See http://www.ics.uci.edu/~kay/courses/h22/hw/Button2.java for the version of the Button2 code we used in class.

For some extra credit, which you absolutely may not attempt until you finish the rest of this assignment (come on now, GUIs are fun, but no dessert until you eat your vegetables!), take a look at Eckel's text (try the "Catalog of Swing Components" section of Chapter 14, Creating Windows & Applets) to get an idea of some of the other components you can create. Then add some bells and whistles to your counter: Some simple possibilities are counting by twos (or a user-specified increment, possibly specified by a slider), highlighting particular values (e.g., values evenly divisible by 10), or allowing the user to specify starting or reset values.

(b) Design and implement a class DVD, which has the following 14 fields: title, studio, pending release date, status (e.g., out or released, discontinued, pending), sound, versions, price, rating, year, genre, aspect ratio, UPC (universal product code), release date, and ID number. The file http://www.ics.uci.edu/~kay/courses/h22/hw/DVD.txt contains data for about 25,000 DVDs (the original source of this file is http://hometheaterinfo.com/dvdlist.htm). Note that the first line contains the field names.

(b.1) Your DVD class should have conventional getter and setter methods for each field.

(b.2) You should also have a constructor that takes a single string (a line of information about the DVD, in the format of the input file listed above) and extracts from it the field values, creating a new DVD object appropriately. The data file contains a single line for each DVD; you can read that line into a string and then call this constructor. Parsing these strings requires a little bit of attention:

In each string, the 14 fields of DVD information are separated from one another by commas. Some fields have null values; they are represented in the input by two commas with nothing in between (or by a comma at the end of the string).

Most of the fields are strings, surrounded by double-quote marks (and where a double-quoted string contains a double-quote mark, two double-quote marks appear in a row). When you store these string values, of course you should not store the surrounding double-quote marks (and any internal double-quote marks should not be doubled in the stored version as they were in the input).

The price field appears with a dollar sign and no quotation marks. Store it as an integer number of cents.

The pending release date field is null if the status isn't pending; this field and the other release date field, when they aren't null, contain a date and time (in the format 2/14/03 12:00, not enclosed in quotation marks). You may store each date/time value as a single string.

The ID number field is either null or an integer; store this field as an integer with null values as zero.

(b.3) You should also have a toString method that produces from a DVD object a string in the same form as the original data.

(b.4) Write a simple driver program that reads lines from the input file, creates DVD objects, and writes lines back to a new text file. You should eventually test your program on the entire input file, but of course you can use just a small portion of it as you're working.
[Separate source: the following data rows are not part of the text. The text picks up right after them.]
DFT (LDA) gives the potassium cadmium hydride K₂CdH₄ [I4/mmm] an electron effective mass m* of 0.35 mₑ. DFT (r2SCAN) predicts that Mn8Ge [I4/mmm] (-1.6% biaxial strain in the (001) plane) has a unit cell dimension a of 7.332 Å, a cell parameter along the c axis of 3.582 Å, a crystallographic density Dx of 8.833 g cm⁻³, an average nearest-neighbor distance ⟨dNN⟩ of 2.345 Å, a minimum distance from Mn to its nearest neighbors of 2.289 Å and a first-shell Mn bond distance (max.) of 2.582 Å. DFT-PBEsol gives La1 N1 O2 Ti1 [Pmma] a calculated electronic band gap of 0.73 eV. DFT-PBEsol predicts that intermetallic Nb₂CoIrNi₈ [P4̄m2] (uniaxially strained by -0.8% along [100]) has a N(E) within ~0.4 eV of EF of 1.087 states/eV per atom, a spin polarization near EF of -27.04 %, a largest on-site spin moment of 1.436 μ_B, a total energy per atom referenced to zero strain of 0.832 meV per atom and a stress along the uniaxial loading direction (positive for tension) of -2.652 GPa. DFT-PBEsol gives the calcium iridium indium oxide Ca₂IrInO₆ [C2/m] a net magnetization of 0.19 μB/atom. hybrid DFT (HSE06) gives K1 O4 Se1 [P1̄] (uniaxially strained by +2.25% along [100]) a calculated minimum direct band gap of 5.699 eV, a total energy per atom referenced to zero strain of 0.324 meV per atom and a stress along the uniaxial loading direction (positive for tension) of 0.366 GPa. DFT (r2SCAN) predicts that Cu4Al [P213] (-1% biaxial strain in the (110) plane) has an atomic volume of 12.1 Å³/atom. DFT (r2SCAN) predicts that intermetallic Mg₅CuIn [P4/mmm] has a heat of formation of -0.08 eV atom⁻¹. PBEsol+DMFT predicts that the silver lithium molybdenum oxide Ag₂Li₂MoO₄ [C2/m] (constrained to the Na₂Li₂MoO₄ lattice) has a maximum dynamically screened moment of a d shell in the paramagnetic state of 0.912 μ_B, a largest equal-time local magnetic moment of any d shell of 1.671 μ_B and an effective mass enhancement of 3.353. PBEsol+D3(BJ) gives intermetallic In₂Pb₇ [P3̄1m] (constrained to the In₂Sn₇ lattice) a calculated electronic band gap of 0.00 eV. DFT (r2SCAN) predicts that the magnesium mercury zinc telluride MgHg₂Zn₃Te₆ [P3m1] (-2.4% (101̄0) biaxial strain) has an atomic volume of 30.9 Å³/atom. r2SCAN-L predicts that manganese diselenide [P3̄m1] has a net magnetization of 1.00 μB/atom. As measured, MnSe2 (P-3m1) has a saturation moment per atom of 1.3 μB (monolayer, film, approximate, MBE-grown on GaSe-seeded GaAs). DFT-PBEsol gives PdPtBi2O8 [P2/m] an atomic volume of 12.8 Å³/atom. DFT (r2SCAN) predicts that gallium orthoniobate [C2/m] has a unit cell dimension a of 12.52 Å, a b-axis lattice constant of 3.796 Å, a cell parameter along the c axis of 6.631 Å, a crystallographic density Dx of 5.021 g cm⁻³, an average nearest-neighbor distance ⟨dNN⟩ of 1.885 Å and an angle β between the conventional lattice vectors a and c of 107.9 deg. Measurements on it find a = 12.66, b = 3.792, c = 6.615 Å (diffraction, on the paper's own axes). hybrid DFT (HSE06) predicts that intermetallic NbRu₅CoAl₅ [I4̄m2] (at 6 gigapascals) has a calculated electronic band gap of 0.00 eV. HSE06+BSE predicts that calcium metastannate [P4/mbm] (constrained to the CaZrO₃ lattice) has a reflectivity R(λ = 589 nm) of 12.20 % and an optical constant n at 589 nm of 2.073. DFT (r2SCAN) gives intermetallic AuSn₄ [I4₁/a] a crystallographic density Dx of 8.519 g cm⁻³, an average nearest-neighbor distance ⟨dNN⟩ of 2.911 Å, a unit cell dimension a of 6.347 Å, a cell parameter along the c axis of 13.00 Å and a smallest separation between any gold atom and another atom of 2.911 Å. In the lab, AuSn4 (η, PtSn4 type, Aea2) shows a density of 9.2 g/cm³. DFT (r2SCAN) predicts that Ag1 In1 O8 S2 [C2/m] has a unit cell dimension a of 8.215 Å, a b-axis lattice constant of 5.336 Å, a cell parameter along the c axis of 7.383 Å, a crystallographic density Dx of 4.256 g cm⁻³, an average nearest-neighbor distance ⟨dNN⟩ of 1.600 Å and an angle β between the conventional lattice vectors a and c of 90.12 deg. DFT-PBEsol gives Ba3 O9 Te2 [R3̄m] a second-order elastic constant C33 of 153.5 GPa, a second-order elastic constant C44 of 47.29 GPa, a Poisson's ratio (Voigt–Reuss–Hill average) of 0.262, a vL (polycrystal) of 5.104 km/s, a transverse sound velocity vt of the polycrystalline aggregate of 2.898 km/s and an elastic Debye temperature θD of 395.5 K. DFT (r2SCAN) gives As1 Be2 N3 [Cmc2₁] (constrained to the Be₂PN₃ lattice) a calculated electronic band gap of 4.52 eV. DFT-PBEsol gives the sodium gallium chromium oxide NaGaCr₂O₈ [C2/m] an atomic volume of 13.3 Å³/atom. DFT-PBEsol predicts that Hf6RhPb2 [P-62m] has a N(E) within ~0.2 eV of EF of 0.817 states/eV per atom. MACE-MPA-0 (machine-learned potential) gives Ba4Zn2Al [R-3m] a second-order elastic constant C44 of 11.57 GPa, a Poisson's ratio (Voigt–Reuss–Hill average) of 0.258, a vL (polycrystal) of 2.826 km/s, a transverse sound velocity vt of the polycrystalline aggregate of 1.615 km/s and an elastic Debye temperature θD of 157.1 K. rev-vdW-DF2 predicts that sulfurous anhydride [Aea2] (uniaxially strained by +2% along [010]) has a mh* (harmonic average over directions) of 2.012 mₑ, a total energy per atom referenced to zero strain of 0.092 meV per atom and a stress along the uniaxial loading direction (positive for tension) of 0.299 GPa.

DFT results

Crystal & Space group & System & Method & Remark & Result \\
\hline
tetragonal Ir$_2$Nb$_2$Ca & #139 & neutral calcium-on-iridium antisite defect, simulation box of 25 atoms & mBEEF & - & DOS near E$_F$ (about ±0.4 eV) 0.665 states/eV per atom \\
monoclinic PtSeTe & #12 & - & r²SCAN+D3(BJ)-ATM & - & DOS near E$_F$ (about ±0.4 eV) 0.310 states/eV per atom \\
monoclinic La$_4$CSe$_3$ & #13 & neutral selenium-on-carbon antisite defect, simulation box of 32 atoms & r²SCAN & - & DOS near E$_F$ (about ±0.4 eV) 0.416 states/eV per atom \\
orthorhombic GaIn$_3$Zn$_2$Pd$_8$Sc$_2$ & #71 & - & optB88-vdW & - & DOS near E$_F$ (about ±0.4 eV) 0.397 states/eV per atom \\
AlB2-type zirconium boride & - & substitutional zinc on the zirconium site, 1 out of 8 & r²SCAN & - & DOS near E$_F$ (about ±0.4 eV) 0.125 states/eV per atom \\
orthorhombic Sc$_3$AsS$_2$ & #71 & neutral interstitial sulfur, simulation box of 30 atoms & rMS-RPBEl & - & DOS near E$_F$ (about ±0.4 eV) 0.413 states/eV per atom \\
hexagonal Hf$_3$N & #182 & - & HISS & doubtful: the average over energy may be far from the value at the Fermi level itself, and can even change the other way & DOS near E$_F$ (about ±0.4 eV) 0.242 states/eV per atom \\
trigonal Pt$_5$S$_4$Se$_3$Te$_3$ & #156 & - & HSE06+D3(BJ) & - & DOS near E$_F$ (about ±0.4 eV) 0.148 states/eV per atom \\
tetragonal MnLaNP & #129 & - & r²SCAN & - & DOS near E$_F$ (about ±0.4 eV) 0.186 states/eV per atom; spin polarization P close to the Fermi level 11.90 %; maximum site-projected spin moment 1.968 μ_B \\
MoSi2-type Ti2Pd & I4/mmm & Mn substituting for Pd, 1 in 9 & r²SCAN & - & DOS near E$_F$ (about ±0.4 eV) 0.723 states/eV per atom \\
D024 Pt$_3$Zr & #194 & substitutional hafnium on the zirconium site (site 2 of 2), 1 out of 8 & HISS & - & DOS near E$_F$ (about ±0.4 eV) 0.101 states/eV per atom \\
Sr2Au3Sn4Ge & P-4m2 & neutral Ge-on-Au antisite (5-fold site), 30-atom cell & HSE06 & - & DOS near E$_F$ (about ±0.4 eV) 0.281 states/eV per atom \\
monoclinic Al$_2$Zn$_4$Ag$_3$ & #12 & neutral zinc vacancy (next to 6 Ag, 2 Al and 4 Zn), simulation box of 36 atoms & HSE03 & - & DOS near E$_F$ (about ±0.4 eV) 0.272 states/eV per atom \\
L12-ordered CuAu$_3$ & - & substitutional bismuth on the gold site, 1 out of 24 & HSE06 & doubtful & DOS near E$_F$ (about ±0.4 eV) 0.263 states/eV per atom \\
rhombohedral Ge$_{14}$Sb$_2$Se$_{19}$ & #146 & distant pair & r²SCAN+rVV10 & - & DOS near E$_F$ (about ±0.4 eV) 0.278 states/eV per atom \\
orthorhombic CGeSi$_3$ & #44 & - & GFN1-xTB (tight binding) & - & DOS near E$_F$ (about ±0.4 eV) 0.081 states/eV per atom \\
Zr2Ni2GeSb & Fdd2 & - & r²SCAN+rVV10+SOC & - & DOS near E$_F$ (about ±0.4 eV) 0.389 states/eV per atom \\
hexagonal SnZnNb$_4$C$_2$ & #187 & substitutional cadmium on the zinc site, 1 out of 4 & LDA & - & DOS near E$_F$ (about ±0.4 eV) 0.491 states/eV per atom \\
hexagonal Nb$_3$S$_4$ & #176 & - & TM & - & DOS near E$_F$ (about ±0.4 eV) 0.441 states/eV per atom \\
Cr5S8 & C2/m & - & GGA-PBEsol & not the ground state & DOS near E$_F$ (about ±0.4 eV) 0.469 states/eV per atom; spin polarization P close to the Fermi level 40.23 %; maximum site-projected spin moment 2.476 μ_B \\
rhombohedral VZr$_3$Te$_8$ & #166 & substitutional antimony on the tellurium site (next to 1 V and 2 Zr), 1 out of 16 & r²SCAN+D3(BJ) & - & DOS near E$_F$ (about ±0.4 eV) 0.427 states/eV per atom; spin polarization P close to the Fermi level 34.31 %; M$_{tot}$ per cell 2.774 μ_B; maximum site-projected spin moment 1.878 μ_B \\
trigonal AuPd$_2$Se$_3$ & #164 & substitutional bismuth on the gold site, 1 out of 6 & rev-vdW-DF2 & - & DOS near E$_F$ (about ±0.4 eV) 0.282 states/eV per atom \\
rhombohedral Zr$_5$Sc$_3$N$_8$ & #166 & - & r²SCAN & - & DOS near E$_F$ (about ±0.4 eV) 0.266 states/eV per atom \\
tetragonal AlPdMg$_5$ & #123 & substitutional copper on the magnesium site (14-fold site), 1 out of 20 & r²SCAN & - & DOS near E$_F$ (about ±0.4 eV) 0.329 states/eV per atom \\
hexagonal barium ruthenium trioxide (BaRuO$_3$) & #186 & - & vdW-DF2 & - & DOS near E$_F$ (about ±0.4 eV) 0.607 states/eV per atom \\
NbCuAl & I4mm & neutral Nb vacancy, 27-atom cell & r²SCAN+SOC & - & DOS near E$_F$ (about ±0.4 eV) 0.416 states/eV per atom \\
A15 Nb$_3$Te & - & substitutional iodine on the tellurium site, 1 out of 8 & optB88-vdW & - & DOS near E$_F$ (about ±0.4 eV) 0.571 states/eV per atom \\
Mg4Cd4S4Te3Se & I4/mmm & - & HSE06 & - & DOS near E$_F$ (about ±0.4 eV) 0.074 states/eV per atom \\
tetragonal Hf$_5$Te$_4$ & #87 & substitutional indium on the hafnium site (13-fold site), 1 out of 15 & GGA-PBEsol & - & DOS near E$_F$ (about ±0.4 eV) 0.542 states/eV per atom \\
cubic PtPS & #198 & substitutional bromine on the sulfur site, 1 out of 16 & GGA-PBEsol & - & DOS near E$_F$ (about ±0.4 eV) 0.455 states/eV per atom \\
triclinic Cr$_2$Ti$_6$C$_3$N$_5$ & #1 & substitutional fluorine on the nitrogen site (site 4 of 5), 1 out of 10 & GGA-PBEsol & - & DOS near E$_F$ (about ±0.4 eV) 0.409 states/eV per atom; spin polarization P close to the Fermi level 0.97 %; M$_{tot}$ per cell 6.753 μ_B; maximum site-projected spin moment 1.664 μ_B \\
Cu2HgGeS2Te2 & Fmm2 & Zn substituting for Cu, 1 in 8 & HSE03 & - & DOS near E$_F$ (about ±0.4 eV) 0.128 states/eV per atom \\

(c) For the next part of this assignment, you will design and implement a "bag" of objects. A bag (or multiset) is a collection of objects, each with a string as its key, in which the order isn't important (like a set) but the number of times each item occurs is important (unlike a set). You might use a bag, for example, in an automated building entry system where you look up each entrant and keep a count of how many times that person has passed through the door; you might also use one to support a web site that counts votes for a favorite song or book.

Your bag will implement the interface described below. You will write two classes that implement the Bag interface, one class using a binary search tree and the other using a hash table. For the hash table class, you will experiment with different hash functions and compare their results. You will also write one or more simple driver programs to read in the data specified below and insert it into your various Bags.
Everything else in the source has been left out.